## PROBLEM STATEMENT
Go through the data below and report how many lines contain "approximation"; the reply holds only that number.
START EXTRACTED ENTRIES
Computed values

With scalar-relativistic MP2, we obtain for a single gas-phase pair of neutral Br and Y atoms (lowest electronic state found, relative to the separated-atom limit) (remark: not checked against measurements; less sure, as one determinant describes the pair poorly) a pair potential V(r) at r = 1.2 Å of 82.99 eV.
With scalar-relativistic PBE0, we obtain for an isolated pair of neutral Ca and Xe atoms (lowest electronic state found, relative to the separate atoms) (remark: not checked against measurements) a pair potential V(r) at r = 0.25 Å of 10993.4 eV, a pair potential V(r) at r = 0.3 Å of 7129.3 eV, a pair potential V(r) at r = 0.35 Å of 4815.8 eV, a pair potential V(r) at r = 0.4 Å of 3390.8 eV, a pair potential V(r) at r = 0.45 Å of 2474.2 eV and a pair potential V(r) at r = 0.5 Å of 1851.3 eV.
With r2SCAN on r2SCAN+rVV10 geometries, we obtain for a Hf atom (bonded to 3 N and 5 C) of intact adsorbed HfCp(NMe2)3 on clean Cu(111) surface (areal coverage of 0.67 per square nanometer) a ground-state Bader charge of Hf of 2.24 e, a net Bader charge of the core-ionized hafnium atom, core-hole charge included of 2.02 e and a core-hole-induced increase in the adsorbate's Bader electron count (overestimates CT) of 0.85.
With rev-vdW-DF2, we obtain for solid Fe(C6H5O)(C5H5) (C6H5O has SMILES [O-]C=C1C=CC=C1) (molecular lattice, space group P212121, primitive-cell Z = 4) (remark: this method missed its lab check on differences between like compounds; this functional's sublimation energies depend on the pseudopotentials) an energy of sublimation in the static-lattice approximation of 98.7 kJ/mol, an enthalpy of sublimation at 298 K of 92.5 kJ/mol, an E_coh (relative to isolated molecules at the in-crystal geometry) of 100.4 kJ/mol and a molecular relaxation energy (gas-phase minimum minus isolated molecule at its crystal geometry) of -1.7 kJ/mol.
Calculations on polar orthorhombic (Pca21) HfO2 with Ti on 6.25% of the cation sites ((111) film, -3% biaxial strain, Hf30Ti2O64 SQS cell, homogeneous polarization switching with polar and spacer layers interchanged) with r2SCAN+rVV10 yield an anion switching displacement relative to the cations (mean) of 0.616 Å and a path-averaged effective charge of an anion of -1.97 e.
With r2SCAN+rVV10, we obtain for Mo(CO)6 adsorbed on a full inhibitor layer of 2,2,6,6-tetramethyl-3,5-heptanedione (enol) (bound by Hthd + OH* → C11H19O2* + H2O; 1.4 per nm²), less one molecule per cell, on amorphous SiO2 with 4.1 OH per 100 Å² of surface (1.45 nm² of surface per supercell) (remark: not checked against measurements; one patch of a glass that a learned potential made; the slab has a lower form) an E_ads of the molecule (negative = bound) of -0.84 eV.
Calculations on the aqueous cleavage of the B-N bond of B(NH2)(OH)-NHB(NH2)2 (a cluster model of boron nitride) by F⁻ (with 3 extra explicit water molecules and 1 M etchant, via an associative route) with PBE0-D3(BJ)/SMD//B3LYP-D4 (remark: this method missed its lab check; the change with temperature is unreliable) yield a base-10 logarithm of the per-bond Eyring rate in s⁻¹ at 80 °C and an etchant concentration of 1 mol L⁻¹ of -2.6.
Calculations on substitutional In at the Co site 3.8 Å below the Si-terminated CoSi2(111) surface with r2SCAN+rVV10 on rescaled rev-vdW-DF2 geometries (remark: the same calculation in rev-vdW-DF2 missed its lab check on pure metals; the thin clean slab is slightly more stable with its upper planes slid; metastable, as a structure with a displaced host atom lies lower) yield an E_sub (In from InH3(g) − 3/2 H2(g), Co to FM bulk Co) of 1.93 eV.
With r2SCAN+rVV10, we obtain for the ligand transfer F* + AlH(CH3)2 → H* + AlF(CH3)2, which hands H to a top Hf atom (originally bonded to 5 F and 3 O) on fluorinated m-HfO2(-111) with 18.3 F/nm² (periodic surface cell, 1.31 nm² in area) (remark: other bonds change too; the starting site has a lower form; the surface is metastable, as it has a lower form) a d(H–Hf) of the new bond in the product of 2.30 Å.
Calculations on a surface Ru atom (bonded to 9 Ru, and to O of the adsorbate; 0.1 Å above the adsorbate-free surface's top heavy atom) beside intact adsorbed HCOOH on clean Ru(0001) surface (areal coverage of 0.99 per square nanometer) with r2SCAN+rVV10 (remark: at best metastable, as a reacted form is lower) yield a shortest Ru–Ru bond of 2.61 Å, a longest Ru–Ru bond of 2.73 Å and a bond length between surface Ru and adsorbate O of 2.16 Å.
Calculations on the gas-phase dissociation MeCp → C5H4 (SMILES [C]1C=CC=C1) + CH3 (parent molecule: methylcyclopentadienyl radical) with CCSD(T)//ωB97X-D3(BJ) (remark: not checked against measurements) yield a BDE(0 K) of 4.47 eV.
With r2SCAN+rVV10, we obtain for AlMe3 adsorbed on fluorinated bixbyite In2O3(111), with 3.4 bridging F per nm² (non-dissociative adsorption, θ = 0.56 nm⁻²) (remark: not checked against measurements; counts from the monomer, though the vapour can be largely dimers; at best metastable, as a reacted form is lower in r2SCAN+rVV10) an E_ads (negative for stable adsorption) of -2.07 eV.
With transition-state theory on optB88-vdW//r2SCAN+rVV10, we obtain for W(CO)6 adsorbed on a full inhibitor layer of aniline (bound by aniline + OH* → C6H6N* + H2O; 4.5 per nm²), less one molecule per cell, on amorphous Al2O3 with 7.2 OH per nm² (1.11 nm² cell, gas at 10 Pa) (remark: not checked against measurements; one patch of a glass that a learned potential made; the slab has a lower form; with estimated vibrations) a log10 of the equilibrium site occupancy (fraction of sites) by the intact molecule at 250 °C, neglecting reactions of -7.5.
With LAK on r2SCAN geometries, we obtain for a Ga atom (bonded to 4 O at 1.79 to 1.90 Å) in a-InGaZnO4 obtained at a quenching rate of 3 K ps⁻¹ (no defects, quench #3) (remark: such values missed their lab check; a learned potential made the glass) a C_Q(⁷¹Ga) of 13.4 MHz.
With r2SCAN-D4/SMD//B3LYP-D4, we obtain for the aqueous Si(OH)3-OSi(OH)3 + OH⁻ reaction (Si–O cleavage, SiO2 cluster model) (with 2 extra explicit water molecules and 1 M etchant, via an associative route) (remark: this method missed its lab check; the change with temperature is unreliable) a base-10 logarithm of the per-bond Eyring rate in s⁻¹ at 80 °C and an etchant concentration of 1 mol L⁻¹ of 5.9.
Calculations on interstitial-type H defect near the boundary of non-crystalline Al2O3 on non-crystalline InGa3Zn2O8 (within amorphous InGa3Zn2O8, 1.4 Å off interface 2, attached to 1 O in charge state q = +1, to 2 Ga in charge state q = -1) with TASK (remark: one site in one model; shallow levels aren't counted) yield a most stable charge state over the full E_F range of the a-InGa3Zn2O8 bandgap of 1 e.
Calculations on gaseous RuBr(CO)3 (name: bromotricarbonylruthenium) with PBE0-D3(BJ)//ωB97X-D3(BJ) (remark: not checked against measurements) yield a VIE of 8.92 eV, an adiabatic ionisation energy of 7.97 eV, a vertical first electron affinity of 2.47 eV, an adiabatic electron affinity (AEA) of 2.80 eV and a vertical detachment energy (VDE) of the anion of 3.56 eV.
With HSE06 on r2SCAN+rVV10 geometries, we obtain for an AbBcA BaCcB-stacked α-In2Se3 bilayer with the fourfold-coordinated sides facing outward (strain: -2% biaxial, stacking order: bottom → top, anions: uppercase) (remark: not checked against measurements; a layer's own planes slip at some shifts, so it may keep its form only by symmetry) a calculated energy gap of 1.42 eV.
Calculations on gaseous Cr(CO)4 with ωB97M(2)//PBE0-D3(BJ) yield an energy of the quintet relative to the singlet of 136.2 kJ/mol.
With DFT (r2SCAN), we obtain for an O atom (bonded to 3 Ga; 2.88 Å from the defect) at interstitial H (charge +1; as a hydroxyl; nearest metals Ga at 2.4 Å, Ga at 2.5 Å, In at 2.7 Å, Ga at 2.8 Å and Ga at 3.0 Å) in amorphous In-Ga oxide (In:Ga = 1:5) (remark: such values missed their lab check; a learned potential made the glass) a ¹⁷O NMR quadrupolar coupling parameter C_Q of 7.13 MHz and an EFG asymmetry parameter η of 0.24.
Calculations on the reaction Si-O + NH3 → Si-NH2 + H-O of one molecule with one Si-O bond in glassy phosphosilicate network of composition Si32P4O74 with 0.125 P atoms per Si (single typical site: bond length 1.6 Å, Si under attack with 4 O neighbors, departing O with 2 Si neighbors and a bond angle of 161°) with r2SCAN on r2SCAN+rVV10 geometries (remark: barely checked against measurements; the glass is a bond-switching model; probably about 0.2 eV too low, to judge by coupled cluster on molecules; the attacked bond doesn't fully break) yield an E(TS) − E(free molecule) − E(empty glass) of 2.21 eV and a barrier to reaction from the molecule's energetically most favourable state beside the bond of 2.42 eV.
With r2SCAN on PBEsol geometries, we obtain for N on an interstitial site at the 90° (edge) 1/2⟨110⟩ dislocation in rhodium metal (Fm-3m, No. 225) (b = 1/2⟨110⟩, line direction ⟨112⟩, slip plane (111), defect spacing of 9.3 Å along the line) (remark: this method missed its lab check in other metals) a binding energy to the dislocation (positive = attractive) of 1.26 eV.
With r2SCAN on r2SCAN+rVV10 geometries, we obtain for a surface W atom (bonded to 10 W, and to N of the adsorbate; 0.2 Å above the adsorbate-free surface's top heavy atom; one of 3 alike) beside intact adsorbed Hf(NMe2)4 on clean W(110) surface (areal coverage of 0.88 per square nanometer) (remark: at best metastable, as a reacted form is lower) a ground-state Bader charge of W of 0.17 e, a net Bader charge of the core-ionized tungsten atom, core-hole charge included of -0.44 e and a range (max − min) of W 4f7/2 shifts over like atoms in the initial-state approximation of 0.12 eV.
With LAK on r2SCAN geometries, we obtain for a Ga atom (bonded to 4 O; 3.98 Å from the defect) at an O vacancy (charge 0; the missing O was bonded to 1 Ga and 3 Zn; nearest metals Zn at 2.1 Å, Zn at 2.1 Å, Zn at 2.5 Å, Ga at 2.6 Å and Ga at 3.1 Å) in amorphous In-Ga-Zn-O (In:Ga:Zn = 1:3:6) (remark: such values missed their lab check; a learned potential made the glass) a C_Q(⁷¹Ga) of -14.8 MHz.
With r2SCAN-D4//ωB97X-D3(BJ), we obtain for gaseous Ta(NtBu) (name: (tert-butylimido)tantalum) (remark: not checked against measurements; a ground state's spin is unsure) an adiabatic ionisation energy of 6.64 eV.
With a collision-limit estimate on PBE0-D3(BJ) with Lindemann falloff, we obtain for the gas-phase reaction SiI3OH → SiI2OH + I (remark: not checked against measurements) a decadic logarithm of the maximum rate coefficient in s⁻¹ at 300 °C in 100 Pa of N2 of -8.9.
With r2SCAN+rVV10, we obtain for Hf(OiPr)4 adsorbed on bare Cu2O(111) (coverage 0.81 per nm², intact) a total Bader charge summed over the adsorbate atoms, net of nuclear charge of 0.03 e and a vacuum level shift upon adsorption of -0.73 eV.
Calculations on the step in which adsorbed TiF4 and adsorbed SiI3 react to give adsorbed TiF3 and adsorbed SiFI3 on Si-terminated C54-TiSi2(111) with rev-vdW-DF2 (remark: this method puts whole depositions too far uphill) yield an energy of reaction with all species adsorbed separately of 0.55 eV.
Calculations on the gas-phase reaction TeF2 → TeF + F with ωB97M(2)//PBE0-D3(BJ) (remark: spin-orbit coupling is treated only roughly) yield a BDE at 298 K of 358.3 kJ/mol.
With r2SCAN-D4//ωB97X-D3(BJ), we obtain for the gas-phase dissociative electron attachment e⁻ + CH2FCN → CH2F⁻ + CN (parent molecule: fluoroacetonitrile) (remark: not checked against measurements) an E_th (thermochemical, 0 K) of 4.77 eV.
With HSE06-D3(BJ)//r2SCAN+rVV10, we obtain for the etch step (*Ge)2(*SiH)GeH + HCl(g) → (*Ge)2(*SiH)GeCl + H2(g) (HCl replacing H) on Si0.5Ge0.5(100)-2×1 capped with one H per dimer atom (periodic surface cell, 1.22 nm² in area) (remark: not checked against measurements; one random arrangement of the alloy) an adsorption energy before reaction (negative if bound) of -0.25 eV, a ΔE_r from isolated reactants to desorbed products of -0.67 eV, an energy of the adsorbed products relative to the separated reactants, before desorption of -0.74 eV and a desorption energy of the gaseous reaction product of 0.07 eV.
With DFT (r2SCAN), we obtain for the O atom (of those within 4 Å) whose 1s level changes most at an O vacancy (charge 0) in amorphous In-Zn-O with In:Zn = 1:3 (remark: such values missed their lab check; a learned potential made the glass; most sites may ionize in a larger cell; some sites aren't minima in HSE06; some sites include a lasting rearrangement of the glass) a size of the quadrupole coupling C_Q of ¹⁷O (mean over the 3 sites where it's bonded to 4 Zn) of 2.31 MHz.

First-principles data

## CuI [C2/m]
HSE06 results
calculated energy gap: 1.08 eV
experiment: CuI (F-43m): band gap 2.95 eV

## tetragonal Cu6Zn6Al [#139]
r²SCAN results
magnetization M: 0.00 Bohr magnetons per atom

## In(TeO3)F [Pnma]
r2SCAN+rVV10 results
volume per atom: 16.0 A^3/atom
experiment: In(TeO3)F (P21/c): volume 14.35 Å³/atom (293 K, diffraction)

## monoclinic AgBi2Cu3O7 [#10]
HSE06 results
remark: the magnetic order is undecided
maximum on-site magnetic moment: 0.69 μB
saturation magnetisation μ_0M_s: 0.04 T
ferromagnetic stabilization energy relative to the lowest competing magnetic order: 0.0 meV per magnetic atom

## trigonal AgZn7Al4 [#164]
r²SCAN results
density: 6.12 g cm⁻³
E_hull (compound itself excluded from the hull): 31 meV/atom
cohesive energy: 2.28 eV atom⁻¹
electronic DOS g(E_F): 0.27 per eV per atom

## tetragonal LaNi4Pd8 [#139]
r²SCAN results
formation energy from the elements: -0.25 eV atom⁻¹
END EXTRACTED ENTRIES
## EXERCISE SOLUTION
2